I spent the day on the lake with some good friends who recently purchased a new boat. My 2-year-old and 5-year-old were fearless. My daughter smiled and cheered for the “captain” to go faster. The kids jumped in the water without a care in the world. We took a break from swimming to eat lunch under a crystal blue sky.
My 12-year-old and his friends went tubing. They didn’t flinch as they were tossed up and down, side to side. Then, the moment I feared all day became reality. My daughter wanted a turn. I tried to bribe her with potato chips and candy to stay on the boat.
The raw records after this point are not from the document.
Computed values

Calculations on hexagonal RhScAs(10$\bar{1}$0) surface in P$\bar{6}$2m, hexagonal (outermost layer Sc, subsurface As) with r²SCAN yield a mean of the two principal surface stresses (tension positive) of 3.1 N/m. With HSE06, we obtain for B on C's site next to interstitial H in 3C-SiC in F-43m a pairing energy ((B$_{C}$–H$_{i}$)$^{+1}$ from B$_{C}^{0}$ + H$_{i}^{+1}$, positive = bound) of 1.03 eV and a pairing energy ((B$_{C}$–H$_{i}$)$^{0}$ from B$_{C}^{-1}$ + H$_{i}^{+1}$, positive = bound) of 1.68 eV. With r²SCAN, we obtain for orthorhombic rhodium germanide(101) surface (outermost layer Ge, subsurface Ge and 2 Rh) a surface energy per unit area of 1.56 J m-2. Calculations on the Vac$_{Al}$-H$_{i}$ complex in rhombohedral lanthanum aluminate with r²SCAN (remark: the host may rearrange around v_Al–H_i(0); the host may rearrange around v_Al(-1)) yield a pairing energy ((Vac$_{Al}$–H$_{i}$)$^{0}$ from Vac$_{Al}^{-1}$ + H$_{i}^{+1}$, positive = bound) of 2.12 eV. With r²SCAN with HSE06 band edges, we obtain for the F$_{O}$ defect in tetragonal HgNa$_{2}$O$_{2}$ in I4/mmm, tetragonal (in the growth limit that most favours this defect) a formation energy with the Fermi level at midgap of 1.53 eV. Calculations on monoclinic TiAu$_{2}$Te$_{3}$(20$\bar{1}$) surface in C2/m, monoclinic (outermost layer Te, subsurface Te and TiTe) with r²SCAN+rVV10 yield a mean of the two principal surface stresses (tension positive) of 0.8 N/m. With r²SCAN, we obtain for Nb7P4 in C2/m a cell volume per atom of 15.8 Å³/atom. As measured, it has a volume of 15.65 Å³/atom (diffraction). With r²SCAN+rVV10 with HSE06 band edges, we obtain for the Hf$_{Ag}$ defect in monoclinic HfAgCsTe$_{3}$ in P2$_{1}$/m, monoclinic a number of unpaired electrons per defect of charge +2 of 1, a number of unpaired electrons per defect of charge +1 of 2 and a number of unpaired electrons per defect of charge 0 of 1. Calculations on interstitial silicon (Si$_{i}$) diffusion in hexagonal boron nitride (doubly positive) with HSE06 yield a migration energy in the (0 0 1) plane of 0.54 eV. Calculations on the Li$_{Sr}$ defect in tetragonal AgSrSF in P4/nmm, tetragonal with r²SCAN with HSE06 band edges (remark: The perfect crystal gains by a distortion that a defect or a carrier set off in another calculation, so it is probably unstable at 0 K, and these numbers are for the undistorted form) yield a transition level ε(-1/0) measured from the VBM of 0.05 eV and a transition level ε(-1/0) measured down from the CBM of 2.27 eV. Calculations on Zn vacancy in chalcopyrite ZnSiP2 in I-42d (in the growth that favours it most) with r²SCAN with HSE06 band edges yield a defect formation energy of the -1 charge state for E$_{F}$ at the valence band edge of 2.99 eV and a defect formation energy of the -2 charge state for E$_{F}$ at the valence band edge of 3.76 eV. Calculations on the Vac$_{Mg}^{0}$ defect in zinc blende magnesium selenide in F$\bar{4}$3m, cubic (Mg-rich) with r²SCAN+rVV10 yield an E$_{f}$ of 5.90 eV.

Computed values

| Compound | Space group | Case | Theory | Remark | ħΩ (charge +1, +1/0 configuration coordinate) [meV] | Reorganisation energy λ for q = 0, starting at the q = +1 equilibrium geometry [eV] | SHR in charge state 0, from the geometry of charge state +1 | ħΩ (charge 0, +1/0 configuration coordinate) [meV] | FWHM at 0 K of the luminescence from electron capture by a centre of charge +1 [eV] |
|---|---|---|---|---|---|---|---|---|---|
| monoclinic hafnia | P21/c | H_{i}–Sc_{Hf} complex, net spin 1 μB at charge +1 and 0 μB at charge 0 | HSE06 hybrid DFT | such values missed their lab check | 25 | 1.27 | 38 | 29 | 0.54 |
Simulation summary

With r2SCAN, we obtain for CsSr<sub>2</sub>NpO<sub>5</sub> (Immm, orthorhombic) a theoretical band-gap energy of 1.2 eV.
1. ordered SrMg0.5Hg1.5 (Cm): MACE-MPA-0 (machine-learned potential) mean atomic volume 29.7 A^3/atom
2. Fe3C2 (Cmcm): r2SCAN (remark: doubtful) E_f 0.30 eV atom⁻¹
3. carbon dioxide (CO2) (Cmce): HSE06 calculated min. direct gap 9.049 eV, reciprocal of the direction-averaged inverse hole effective mass 2.557 m_0
4. La2Ir3PdSi4 (P-4m2): PBEsol+DMFT long-time d-shell moment in the paramagnet (maximum over sites) 0.030 μB, maximum short-time (τ = 0) d-shell moment 0.765 μB, QP mass enhancement 1.003
5. hexagonal Mn3Ge (P63/mmc), +1.5% uniaxial strain along [0001]: LAK net spin moment 2.71 μB per atom [expt.: unstrained Mn3Ge (D0_22, I4/mmm): saturation moment per atom = 0.23 μB (298 K, composition Mn3.4Ge)]
6. chalcopyrite copper aluminum selenide (I-42d), (100) biaxial strain, ε∥ = +3%, ε⊥ = 0: PBEsol average electron effective mass 0.09 m_0
7. Ag3AuCd2O8 (P-1): PBEsol reciprocal of the direction-averaged inverse hole effective mass 3.073 m_0
8. Al5N3PAs (R3m), at a pressure of 15 GPa: mBEEF electronic density of states near the Fermi level (within about 0.2 eV) 0.121 states/eV per atom
9. Ta3Al (P4/mmm), on the lattice of V3Al: HSE06 electronic density of states near the Fermi level (within about 0.2 eV) 0.352 states/eV per atom, average band velocity magnitude at EF 7.083 10⁵ m/s
10. columbium (Nb) (Im-3m), under +5.4% shear between [110] and [001]: PBEsol+DMFT long-time d-shell moment in the paramagnet (maximum over sites) 0.148 μB, maximum short-time (τ = 0) d-shell moment 1.744 μB, QP mass enhancement 1.122
11. CrFBr2 (Immm), on the lattice of CrFCl2: rev-vdW-DF2 net spin moment 0.75 μB per atom
12. LaBiAl2O6 (P4/mmm): r2SCAN calculated min. direct gap 3.753 eV
13. Mg2Zn3S2Se3 (Imm2): TASK calculated band gap 3.74 eV
14. Mg3Y2Co2 (Cmmm), under +2.4% shear between [100] and [010]: LDA electronic density of states near the Fermi level (within about 0.2 eV) 0.812 states/eV per atom
15. RbRhS2 (R3m): PBEsol (remark: without LO-TO splitting) maximum zone-center phonon frequency (no LO-TO splitting) 325 1/cm
16. Mg5FeNi2O8 (P4/mmm): MACE-MPA-0 (machine-learned potential) (remark: not the ground state) GH 83.86 GPa, E_Hill 208.8 GPa, elastic constant C11 224.9 GPa, elastic constant C12 97.94 GPa, elastic constant C13 90.75 GPa, elastic constant C33 219.4 GPa
17. krypton (Kr) (P6_3/mmc): r2SCAN+D3(BJ) mean atomic volume 46.3 A^3/atom
18. Pb3HgTe4 (P4/mmm): GFN1-xTB (tight binding) compression modulus 88 GPa
19. Sr2Ag2SeTeF2 (Cm): OFR2 (remark: doubtful: it includes the strain energy of another functional's geometry) E_f -2.03 eV atom⁻¹
20. tetragonal CHN, at a pressure of 2 GPa: HISS calculated min. direct gap 8.937 eV
21. MgCdCoAs2O8 (P1), +0.8% biaxial strain in the (001) plane: PBEsol distance from magnesium to the furthest atom in its first coordination sphere 2.147 angstrom, strain along the (001) plane normal -0.449 %
22. CaTeF6 (C2/m): PBEsol median energy of optical transitions 8.549 eV
23. TiWRu3Co3 (P-4m2), (100) biaxial strain, ε∥ = +2%, ε⊥ = 0: MACE-MPA-0 (machine-learned potential) strain energy Es 17.39 meV atom⁻¹, average in-plane normal stress (+ tensile, − compressive) 10.20 GPa
24. CoPdNi4 (Pm): EAM (force field) mean atomic volume 11.7 A^3/atom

gamma-Mg17Al12 (310); r2SCAN; surface energy σ: 0.83 J m⁻²
rhombohedral RbYSe2 (R-3m); r2SCAN+rVV10; D_calc: 4.57 g/cm^3; energy above the convex hull of competing phases: -172 meV atom⁻¹; cohesive energy per atom: 4.69 eV/atom
orthorhombic HgZn2Se2S (Cmc21); HSE06 with spin-orbit coupling where it matters, averaged at 300 K, over all directions; ⟨mh*⟩ (HSE06): 0.73 mₑ
trigonal KLa2Se3 (P-3m1); r2SCAN+rVV10; shear modulus μ: 26 GPa; elastic modulus: 66 GPa
Zr3Ru (I-42m), (110) surface, slab: large; r2SCAN; H2O adsorption energy (r2SCAN): -1.10 eV; NH3 adsorption energy (r2SCAN): -1.26 eV; r2SCAN adsorption energy difference (H2O minus NH3): 0.163 eV
tetragonal TiAl2Si (I-4m2); r2SCAN; total magnetic moment per atom: 0.00 μ_B/atom
cubic Sc3GaO6 (111) (Ia-3); G₀W₀@r2SCAN, with the vacuum from r2SCAN; G₀W₀ ionization energy (IE) of the lowest-energy facet: 7.94 eV; G0W0 electron affinity of the most stable surface: 2.97 eV
trigonal Ba3Bi2MgO9 (01-11) (P-3m1); r2SCAN+rVV10; surface energy σ: 1.22 J m⁻²
NaCl-type tin(II) selenide (110); r2SCAN; r²SCAN adsorption energy E_ads of molecularly adsorbed CO2: -0.16 eV
cubic La12Ni6Pb (Im-3); r2SCAN+rVV10; D_calc: 7.01 g/cm^3; energy above the convex hull of competing phases: -7 meV atom⁻¹; cohesive energy per atom: 4.68 eV/atom; DOS at the Fermi level: 1.09 per eV per atom
monoclinic Pb4(CO3)Br6·H2O (012) (P21/m); r2SCAN+rVV10; E_vac − E_VBM (semilocal DFT): 6.31 eV; semilocal EA: 2.94 eV
orthorhombic Ti2Si3 (001) (Pmmn); r2SCAN; surface energy σ: 1.87 J m⁻²
tetragonal MgZnTe2 (P-4m2), Sn substituting for Te (Sn_{Te}); r2SCAN+rVV10, against HSE06's band edges; EC − ED: 1.88 eV; acceptor ionisation energy (EA − EV): 1.32 eV; distance of the deepest charge transition level from the closer band edge: 1.23 eV
ZnGaPS (R3m); QSGW with the vertex; bandgap Eg (QSGW + vertex): 3.15 eV; vertex-corrected QSGW direct band gap: 3.15 eV
Fe3CoAl4 (P4/mmm), (103) surface; r2SCAN; surface energy σ: 2.24 J m⁻²
tetragonal CdSnSb2 (I-42d); r2SCAN+rVV10, for its lowest face; E_surf: 0.56 J m⁻²; surface ionization energy: 4.80 eV
Cu3Nb2O8 (P-1); PBEsol; ΔEf: -1.67 eV/atom
cubic Fe64NiSi63 (Pm-3m); r2SCAN; ΔEf: -0.27 eV/atom
tetragonal BiIn3Se2 (I4/mmm); r2SCAN+rVV10; D_calc: 7.36 g/cm^3; energy above the convex hull of competing phases: 61 meV atom⁻¹; cohesive energy per atom: 3.04 eV/atom; DOS at the Fermi level: 0.32 per eV per atom
trigonal AlSiTe3 (P-31m); HSE06; total magnetic moment per atom: 0.00 μ_B/atom
tetragonal In2TeSe4 (I4/m); r2SCAN; D_calc: 5.35 g/cm^3; energy above the convex hull of competing phases: 0 meV atom⁻¹; cohesive energy per atom: 2.95 eV/atom
Cs2SeS (P21/c), (10-2) surface; r2SCAN; surface energy σ: 0.08 J m⁻²
tetragonal LaCoGe (P4/nmm); r2SCAN; highest magnetic moment on any atom: 1.48 μB; μ0M: 0.00 T; absolute DOS spin polarization at EF: 0.00 %
SbSi15F64 (P-43m), (111) surface; r2SCAN+rVV10; surface energy σ: 0.13 J m⁻²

She said, “I will eat it after my turn.” Well, she can’t go alone. This is the part of parenting nobody warns you about.
There really isn’t a graceful way to climb into an inner tube. I looked like I was playing Twister on an oil slick. As I reached my arms up to grab my daughter I realized I didn’t shave my armpits this morning. I wasn’t ready for a Grateful Dead concert, but it wasn’t pretty.
My daughter was nestled in my lap as our “captain” slowly pushed the throttle. When we hit a wave she yelled “Yipee!” I let out a glass shattering scream. The water was slamming against my ass with such force it felt like I was being attacked by a Proctologist. Still, I would have gone again to hear my daughter giggle.
It really was a perfect day. Now, if these damn kids will just go to sleep. I’m exhausted!